Status in cloud-init package in Ubuntu:
  Invalid
Status in livecd-rootfs package in Ubuntu:
  Fix Committed
Status in cloud-init source package in Bionic:
  New
Status in livecd-rootfs source package in Bionic:
  Fix Committed

Bug description:
  [Impact]

  We've just come across a situation where cloud-init races systemd to mount a partition, with the result that either cloud-init fails to load its seed, or a relatively important partition fails to mount.
  This can basically lead to situations where the device will not boot.

  [Test Case]

  Boot the image built using the bionic-proposed livecd-rootfs multiple
  times and make sure it is booting up correctly.

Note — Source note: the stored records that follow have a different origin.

# Neural-network predictions for real and hypothetical materials

Task: estimate the ML-r2SCAN+rVV10 with HSE06 band edges result for orthorhombic Na2PtO2 (011) with a tetragonal BaSrTi2O6 (110) [perovskite (100)] overlayer.
Answer: valence band step from Na2PtO2 to BaSrTi2O6 -1.67 eV

Q: What does ML-HSE06 with spin–orbit coupling give for the GaAs1−xPx (x = 0.4375)/In0.375Al0.25Ga0.375As interface, pseudomorphic on GaAs(001) (remark: this method failed a lab check)?
A: The valence band step from In0.375Al0.25Ga0.375As to GaAs0.5625P0.4375 is -0.14 eV.

Task: estimate the ML-r2SCAN+U+rVV10 result for orthorhombic Br2 Cl2 Cr1 Rb2 (space group Cmce, orthorhombic).
Answer: conduction-band effective mass 2.54 m0

Q: What does ML-r2SCAN give for the (112) surface plane of tetragonal Cu2 Na1 Sb1 Te4 (space group I-42m, tetragonal)?
A: The r²SCAN ΔE_ads(Cl) is -0.40 eV.

Q: What does ML-r2SCAN give for tetragonal Sr2 Y2 Zn1 (space group I4/mmm, tetragonal)?
A: The compression modulus is 25.8 GPa.

Task: estimate the ML-r2SCAN+rVV10 result for the Ag (001)–YB2 (10−11) (aluminium diboride structure) interface (remark: this method failed a lab check).
Answer: W_sep 2.09 J/m^2

Q: What does ML-r2SCAN give for amorphous Ir56La34H10 (remark: a learned potential made the glass)?
A: The formation energy per atom is -0.61 eV per atom.

Q: What does ML-r2SCAN give for the (101) surface plane of tetragonal Ag1 Ga1 S4 Zn2 (space group I-42m, tetragonal) (from the bulk band edges)?
A: The valence band maximum below the vacuum level is 6.05 eV.

Task: estimate the ML-r2SCAN result for rhombohedral ordered Ba2ScAl0.5In0.5Se5 (space group R3m, rhombohedral).
Answer: formation enthalpy -1.88 eV per atom

Q: What does ML-r2SCAN+rVV10 give for amorphous Ti0.73Hf0.27O1.02N0.65 (remark: a learned potential made the glass)?
A: The modulus of elasticity in tension is 158 GPa.

Q: What does ML-r2SCAN give for amorphous Fe75B16Nb6Ge3 (remark: a learned potential made the glass)?
A: The formation energy per atom is 0.05 eV per atom.

Task: estimate the ML-r2SCAN result for tetragonal Bi2 O4 Sr1 (space group I-42d, tetragonal).
Answer: ε_inf 4.74

Q: What does ML-r2SCAN give for tetragonal Ge3 Mn1 Rh4 Si1 Ta3 (space group P4/mmm, tetragonal)?
A: The modulus of elasticity in shear is 83 GPa.

Task: estimate the ML-r2SCAN result for the (001) surface plane of tetragonal Bi2 Cd1 O4 (space group I4/mmm, tetragonal).
Answer: valence band maximum below the vacuum level 4.50 eV

Task: estimate the ML-evGW0 result for Li2Ca2SiTe (space group P21/c).
Answer: predicted electronic band gap 1.27 eV

Task: estimate the ML-r2SCAN with HSE06's shift result for amorphous B2O3-SiO2-CaO (35.8 mol% SiO2 and 14.9 mol% CaO, balance B2O3) (remark: a learned potential made the glass; this method failed a lab check).
Answer: predicted E_Tauc 7.40 eV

  TODO: find a better test case?

  [Regression Potential]

  The change seems relatively safe and doesn't seem like there are any
  obvious regressions it could cause, but one should be on a lookout for
  any cloud-init weirdness or issues on boot-time.

  [Original Description]

  
  We've just come across a situation where cloud-init races systemd to mount a partition, with the result that either cloud-init fails to load its seed, or a relatively important partition fails to mount. I'm not entirely sure this is a bug - it could well be argued this is mis-configuration on our part, and there's a trivial workaround, but I'll leave the cloud-init devs to make that call.

  The configuration is as follows:

  1. On recent Ubuntu classic images for the Raspberry Pi, cloud-init's
  seed is located on the boot partition (/dev/mmcblk0p1, labelled
  "system-boot"). This is desirable as it's a straight-forward FAT
  partition, and thus easily accessible and editable on any OS (as
  opposed to the original seed location on the root ext4 partition).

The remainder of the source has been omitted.